In Bristol Southside Association, Inc. v. Meridian Construction & Development, LLC, the United States District Court for the Northern District of Alabama denied the Defendant’s Motion for Summary Judgment, which it supported by arguing the Plaintiff’s claims were barred under Alabama’s statute of repose. 2020 WL 6712270.

Plaintiff Bristol Southside Association, Inc. (“Bristol”) asserted several claims against Defendant Meridian Construction & Development, LLC (“Meridian”) related to the construction of a condominium development. Meridian was the general contractor for the development. Architecture firm Hemsley Lamkin Rachel, Inc. (“HLR”) designed the development. Members of HLR regularly inspected the development, while Meridian maintained supervision of the development. After each inspection, HLR created Field Reports that were issued to necessary parties, including Meridian. Construction was completed in October 2006.

The development comprised two separate buildings, with exterior cladding made of composite trim, fiber cement siding, brick veneer, and three coat stucco. In 2017, the breezeways which provide access to each unit began to collapse. Bristol investigated and determined that water flowed behind the exterior claddings, the fiber cement had not been applied correctly, and the stucco was not installed consistent with nationally accepted standards. Further, load bearing columns were misaligned, causing them to fail and damage the framing.  HLR’s Field Reports, which Meridian received, identified these issues during construction.

Bristol hired a licensed home inspector to perform an assessment of the Field Reports and the issues later occurring at the condominium. The Field Reports indicated that the waterproof coating was not applied to necessary areas. They also indicated that the mortar for the brick veneer was installed incorrectly, and that the mortar was not properly cleaned during construction.
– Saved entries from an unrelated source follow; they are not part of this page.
[HSE06] silver chromium chloride (Ag3CrCl8) (space group No. 21): computed band-gap energy = 0.00 eV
Calculated properties

Task: estimate the HSE06 result for N substituting for O complexed with H at an interstitial site (N_O–H_i) in alpha-quartz germanium dioxide.
Answer: pairing energy (energy released on pairing) for EF at midgap 2.04 eV and pairing energy (energy released on pairing) for neutral pair from neutral constituents 4.46 eV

DFT results

r2SCAN run on ScBiIn2O6 (P-3m1), on the lattice of YBiIn2O6 finished: calculated band gap = 1.59 eV
HSE06 run on ZrO2 (Pca21) finished: calculated band gap = 5.60 eV [experiment: ZrO2 (phase not stated): band gap = 5.8 eV]
GW (G0W0 from PBE) run on rutile-type silica, pressurized to 9 GPa finished: calculated band gap = 8.33 eV [experiment: SiO2 (P42/mnm) at ambient pressure: optical gap = 8.75 eV (single crystal, 290 K, optical absorption threshold)]
GW (G0W0 from PBE) run on MgZnO₂ (P4/mmm, #123), uniaxially strained by -1% along [100] finished: calculated band gap = 3.68 eV [experiment: MgZnO2 (alloy, P63mc): band gap = 4.5 eV (film)]
r2SCAN+D3(BJ)-ATM run on Bi4O3S3 (C2) finished: calculated band gap = 1.25 eV
PBE run on TiWNi₃Al₃ (R3m, #160) finished: calculated band gap = 0.00 eV
PBE run on La₂CoZrO₆ (Fm-3m, #225), at the lattice parameters of La₂CoTiO₆ finished: calculated band gap = 0.00 eV
HSE06@PBE run on GeSi₇C₈ (P3m1, #156), uniaxially strained by -1.5% along [0001] finished: calculated band gap = 2.95 eV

- tungsten(VI) oxide (Pbcn): HSE magnetic moment 0.00 μ_B/atom
- CaMg$_{2}$(PO$_{4}$)$_{2}$ (P$\bar{3}$): r²SCAN magnetic moment 0.00 μ_B/atom
- Al$_{2}$WO$_{6}$ (P4$_{2}$/mnm): HSE magnetic moment 0.00 μ_B/atom
- Zr$_{2}$Si$_{3}$ (I$\bar{4}$m2): r²SCAN magnetic moment 0.00 μ_B/atom
- Mg$_{3}$TaN$_{3}$F (Pm$\bar{3}$m): r²SCAN magnetic moment 0.00 μ_B/atom
- chromium niobate (P2/c): r2SCAN+U magnetic moment 0.00 μ_B/atom
- Mo4S7 (Pm): r2SCAN+rVV10 magnetic moment 0.00 μ_B/atom
- monoclinic CdCs<sub>6</sub>GeSb<sub>4</sub> (#11): r²SCAN magnetic moment 0.00 μ_B/atom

The Field Reports also mandated that a one-inch rod be installed between the stucco and the brick, which the inspector confirmed was never completed. The Field Reports identified other construction issues that the home inspector confirmed were never corrected.

Alabama has a two-year statute of limitations for the claims Bristol brought against Meridian, and a seven-year statute of repose for claims that relate to defect or deficiencies regarding construction. Meridian argued that the statute of repose barred Bristol’s claims.

Bristol argued that neither the statute of limitations nor the statute of repose applied because Meridian had actual knowledge of defects leading to the damage and failed to disclose them. The Court agreed, finding that there was sufficient evidence for a jury to find that Meridian had actual knowledge of the defects and misrepresented to Bristol that those defects had been corrected. The Court denied Meridian’s Motion for Summary Judgment.

Contractors performing work in Alabama should be aware that a statute of repose is not necessarily a bright-line rule. There are exceptions in instances where the claims relate to issues that were known prior to completion of construction. Contractors should be diligent about ensuring that issues identified during the course of construction are corrected prior to completion of the project.